Maybe others too. I’m just trying to figure out which presentation of this data is most useful for capture (since that what SGPro attempts to do). Thoughts?

No mention in the manual if it is a mean value over the whole frame or only a region. I think it is the whole frame because CCDI has the ability to generate eccentricity maps for more details.

Your idea of a mean value in the center and on a user predefined edge area (like the “crop autofocus frames” option), sounds good. It gives addittional information that may indicate the eccentricity cause, call it, guiding, tilt, spacing, mirror flop, or just OTA performance.

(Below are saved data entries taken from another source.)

N 3.178 -10.122 5.967
O -0.899 -17.741 6.14
O 0.9 -12.629 6.139
O -6.634 -12.365 6.289
O -0.959 -10.414 6.289
Y 1.288 -17.681 7.333
Y -2.46 -16.453 7.318
Y 2.459 -13.919 7.315
Y -1.287 -12.688 7.328
Y -5.097 -13.899 7.373
Y 6.325 -12.727 7.386
Y 1.267 -10.054 7.386
Y -2.498 -8.883 7.372
O 2.821 -16.146 8.414
O -2.821 -14.229 8.414
O -5.037 -16.085 8.564
O 5.034 -14.286 8.562
N -2.529 -18.365 8.737
N 2.529 -12.006 8.735
N 0.538 -21.463 8.825
N -0.564 -16.454 8.758
N 0.566 -13.918 8.759
N -5.08 -11.976 8.774
N -2.512 -10.802 8.776
N -0.539 -8.908 8.825
O -0.012 -18.963 8.929
O 0.01 -11.41 8.928
Si -1.122 -17.851 9.511
Si 1.121 -12.52 9.512
Si 1.097 -20.039 9.56
Si -1.097 -10.332 9.561
Si 3.795 -11.39 9.71
Si 0.001 -7.594 9.7
Si 0.001 -15.186 9.772
Si -3.797 -11.39 9.75

O in place of one Y atom (N32O25Si24Y15, charge -1, atomic moments summing to 1.5 μB), loosely relaxed in r2SCAN:
96
Lattice="-7.592 -7.592 0 7.592 -7.592 0 0 -7.592 9.8049" pbc="T T T"
Si -4.938 -8.701 0.245
Si 2.792 -8.769 0.267
Si -2.728 -6.513 0.276
Si 4.847 -6.488 0.269
N 3.609 -10.017 0.926
O -3.83 -7.61 0.891
O 3.57 -7.428 0.872
N -3.152 -12.62 0.996
N -4.426 -10.133 0.968
N 1.178 -8.389 0.956
N -6.361 -8.197 0.992
N 6.229 -7.108 1.001
N -1.291 -7.033 1.006
N -3.217 -5.092 1.022
O -1.27 -10.392 1.314
O -0.955 -2.865 1.345
O 0.944 -12.597 1.357
O 1.061 -4.826 1.385
O 0.894 -9.033 2.06
Y -1.184 -12.588 2.41
Y -6.331 -10.09 2.411
Y -2.554 -8.926 2.444
Y 5.043 -8.888 2.444
Y -1.309 -5.072 2.434
Y 2.464 -13.869 2.488
Y 2.662 -6.184 2.597
O -4.791 -8.59 3.534
O 3.036 -8.345 3.526
O -2.743 -14.026 3.572
O -2.723 -6.566 3.554
N -0.582 -16.458 3.876
N 0.44 -13.848 3.891
N -5.057 -11.902 3.942
N -2.483 -10.835 3.921
N 5.086 -10.848 3.869
N 0.628 -6.294 3.907
O 0.121 -11.264 4.042
N -0.827 -8.732 4.009
O 0.005 -3.793 3.998
N 2.634 -12.298 4.075
Si 1.088 -12.47 4.646
Si -1.052 -10.295 4.638
Si 6.489 -10.285 4.619
Si 1.107 -4.861 4.657
Si -0.034 -15.165 4.891
Si 3.835 -11.437 4.913
Si 0.028 -7.545 4.924
Si -3.762 -11.362 4.952
Si 2.735 -8.672 5.078
Si 2.707 -16.259 5.17
Si -2.692 -14.054 5.204
Si 4.937 -14.058 5.184
O 3.822 -15.16 5.791
O -3.822 -15.139 5.841
N 3.236 -10.104 5.839
N 1.289 -8.231 5.844
N 1.278 -15.731 5.891
N -4.343 -10.071 5.944
N -1.301 -14.648 5.954
N -3.216 -12.64 5.977
N 4.5 -12.632 5.978
N -1.241 -7.011 5.958
O -0.974 -17.963 6.253
O -6.588 -12.351 6.29
O 0.946 -12.385 6.303
O -0.974 -10.372 6.281
Y 1.268 -17.673 7.339
Y -2.533 -16.48 7.313
Y 2.523 -13.88 7.333
Y -1.277 -12.659 7.347
Y 1.305 -10.117 7.277
Y -5.082 -13.883 7.392
Y 6.311 -12.674 7.385
Y -2.489 -8.905 7.365
O -4.825 -16.177 8.414
O -2.815 -14.213 8.449
O 4.766 -14.22 8.437
O 2.726 -16.199 8.451
N -2.549 -18.402 8.702
N -2.433 -10.972 8.703
N -0.607 -16.477 8.751
N 0.648 -13.961 8.841
N -7.047 -13.919 8.767
N 2.56 -12.023 8.77
N -5.084 -11.943 8.838
N -0.608 -8.901 8.775
O 0.077 -11.409 8.911
O -0.014 -18.975 8.956
Si -1.164 -17.889 9.519
Si -1.077 -10.346 9.517
Si 1.084 -20.102 9.562
Si 1.157 -12.515 9.559
Si -0.109 -15.185 9.73
Si 7.543 -15.204 9.792
Si -3.723 -11.41 9.779
Si 3.81 -11.388 9.771

O in place of one Y atom (N32O25Si24Y15, charge -3), loosely relaxed in r2SCAN:
96
Lattice="-7.592 -7.592 0 7.592 -7.592 0 0 -7.592 9.8049" pbc="T T T"
Si 7.574 -7.58 0.01
Si 3.794 -3.842 0.031
O 1.646 -10.065 0.235
Si 2.614 -8.61 0.244
Si -4.931 -8.749 0.274
Si -2.718 -6.556 0.287
Si 4.92 -6.522 0.314
N 3.096 -10.185 0.787
N 1.478 -7.527 0.839
O 3.98 -7.782 0.894
O -3.862 -7.614 0.917
N -1.212 -14.51 1.049
N -4.408 -10.16 1.031
N -6.376 -8.284 0.994
N -3.179 -5.091 0.983
N -3.273 -12.722 1.056
N -1.319 -7.09 1.062
O 1.04 -12.654 1.34
O -1.206 -10.456 1.389
O 0.896 -4.703 1.383
O -1.109 -2.765 1.378
Y -1.307 -5.1 2.448
Y 2.468 -13.9 2.525
Y -1.177 -12.593 2.452
Y -6.315 -10.134 2.451
Y -2.495 -8.935 2.498
Y 2.536 -6.334 2.453
Y 5.116 -8.803 2.591
O 2.99 -8.429 3.523
O -2.703 -14.161 3.587
O -4.813 -8.607 3.572
O -2.751 -6.528 3.579
N 0.472 -13.87 3.93
N -5.091 -11.939 3.908
N -2.476 -10.948 3.926
N 5.069 -10.804 3.929
N 0.55 -6.316 3.892
N -0.566 -16.463 3.954
N -0.893 -8.771 4.047
O -0.021 -3.806 4.029
N 2.634 -12.283 4.051
O 0.115 -11.28 4.072
Si 1.092 -4.906 4.646
Si 1.1 -12.465 4.657
Si -1.083 -10.303 4.654
Si 6.494 -10.298 4.687
Si -3.794 -11.416 4.93
Si 3.808 -11.439 4.938
Si -0.052 -7.578 4.914
Si -0.008 -15.164 4.96
Si 2.703 -8.705 5.085
Si 2.695 -16.284 5.213
Si -2.693 -14.102 5.219
Si 4.924 -14.047 5.213
O -3.773 -15.248 5.841
O 3.802 -15.152 5.799
N 1.272 -8.197 5.842
N -4.335 -10.105 5.946
N 3.15 -10.144 5.858
N 1.286 -15.736 5.963
N -1.284 -14.624 5.991
N -3.29 -12.711 5.965
N 4.449 -12.63 6.01
N -1.25 -6.95 5.994
O -0.995 -17.977 6.316
O -6.594 -12.408 6.277
O 0.977 -12.369 6.309
O -0.988 -10.413 6.309
Y -5.11 -13.964 7.337
Y 1.281 -10.107 7.261
Y -2.477 -16.477 7.413
Y 2.5 -13.874 7.387
Y 6.324 -12.684 7.384
Y -1.283 -12.632 7.351
Y -2.5 -8.838 7.359
Y 1.377 -17.678 7.56
O -4.821 -16.247 8.441
O 2.881 -16.06 8.387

Though, I wouldn’t use this function to correct the problem. Theres is other software like CCDI, ASTAP or PI with complex funtions, like eccentricity maps, etc, for that.

I am with you on that idea.

PS: the eccentricity value should be visible in the history diagram

Thanks. One question I forgot to ask concerns the wording of the latest request for this feature:

Can you explain the specificity of the request? Meaning, why 3x3? Is the intent to have a tool that is smart enough to detect issues on connecting edges of the mosaic? Or something else that is not occurring to me?

No intention for smart tools or calculations here. This is just a quick visual inspection of the “complete” zoomed frame corners, edges and center for picky people to check elongated star or other optical aberrations (coma, etc). It is typically 3x3, because you want to check the 4 corners and the center.
Now that you mention… adding HFD and eccentricity value on each mosaic would be a cool feature, although you may not always have stars in each mosaic…

PS: Do you never zoom in and scroll to every corner to check your frames?

I don’t. I can’t say that I have ever been interested in doing this because I don’t know what it would inform for my particular set of gear (refractor + well-matched flattener). There is nothing I could do about any eccentricity here and general HFR deviations do an adequate job (for me) of identifying bad images from environmental issues. I do, however, see that, for folks who can do something about this (usually any kind of folded light path, but also maybe somebody trying non-matched flatteners), that it may be useful. Also, I think I’d like to use it as an additional filter toward HFR calculations where stars with elongation above some threshold would just be discarded.